Introduction
Recently, I came across a performance issue in my project in which a Batch class was running for a minimum of 24 hours to process 10 million records.
Existing Flow
We have a batch class that will query the records from an object based on certain conditions and then process those records based on the business requirement.
In our execute method, we are sending the scope to handler and querying child records based on several conditions.
Sample Query:
SELECT field1, field2, field3 FROM Sobject WHERE cond1 AND (cond2 OR cond3) AND (cond4 or Cond 5 OR cond6) AND (cond7 OR cond 8) AND (cond9 OR cond 10) AND (cond 11 OR cond 12)
The above query alone was taking minimum of 3 seconds for a single record and the overall time for the single record was taking about 4 seconds. So, the batch was running for more than 24 hours to process 10 million records.
Solution
Each record is taking more time because they were going under multiple checks while running the batch. Instead of checking the conditions while the batch is running, we created a formula field directly in the child object based on the above conditions. The field will return true or false based on the conditions.

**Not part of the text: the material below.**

crystal; case; theory; remark; result
polar orthorhombic (Pca21) Hf₀.₅Zr₀.₅O₂ with Mg on 3.12% of the cation sites and compensating vacancies on 1.56% of the O sites; uniform switching through the tetragonal structure, (111) film, ε_biax = -3%, one quasirandom Zr₁₆Hf₁₅MgO₆₃ cell; DFT (r2SCAN); "the same calculation in r2SCAN+rVV10 missed its lab check; the tetragonal structure is no minimum here, so the path may pass by others; real films switch at far lower fields"; "intrinsic coercive field from the path's steepest slope (forward) 13.3 MV/cm; intrinsic coercive field from the path's steepest slope (backward) 6.8 MV/cm"
gaseous GeClBr3; name: tribromochlorogermane; binary-encounter-Bethe (BEB) theory on Hartree-Fock orbitals with an ωB97M-V threshold; not checked against measurements; "total electron-impact ionization cross section at 100 eV 15.8 Å²; total electron-impact ionization cross section at 200 eV 11.9 Å²; total electron-impact ionization cross section at 500 eV 6.70 Å²; total electron-impact ionization cross section at 1000 eV 3.99 Å²"
a-In–Ga–Zn–O with cation ratio In:Ga:Zn = 1:1:4; "Zn atom (bonded to 4 O; 2.84 Å from the defect) at interstitial H (charge -1; as a hydroxyl; nearest metals Zn at 2.2 Å, Zn at 2.7 Å, In at 2.7 Å, Zn at 2.7 Å and Zn at 2.8 Å)"; DFT (r2SCAN); "such values missed their lab check; a learned potential made the glass; it may ionize in a larger cell; metals trap two of the electrons, and in HSE06 such forms are almost never as stable as charge +1"; "quadrupole coupling C_Q of ⁶⁷Zn -33.3 MHz; field-gradient asymmetry η 0.82"
elementary step SiHCl* → SiCl* + H* on the Si-terminated (210) surface of HfSi (cell with b < c < a); -; RPBE//rev-vdW-DF2; -; activation barrier from the adsorbed reactant 0.53 eV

Now, we are using that formula field in our queries after removing all the conditions.
Updated Query
SELECT field1, field2, field3 FROM Sobject WHERE formulaField = True
After the change, each record is taking less than a second to complete.
Conclusion:
From the above solution, whenever the record is created or updated, the formula field will have the calculated value. So, on running the batch, we can refer the formula field value rather executing multiple conditions during the batch execution. This approach will reduce the process time and increase the performance.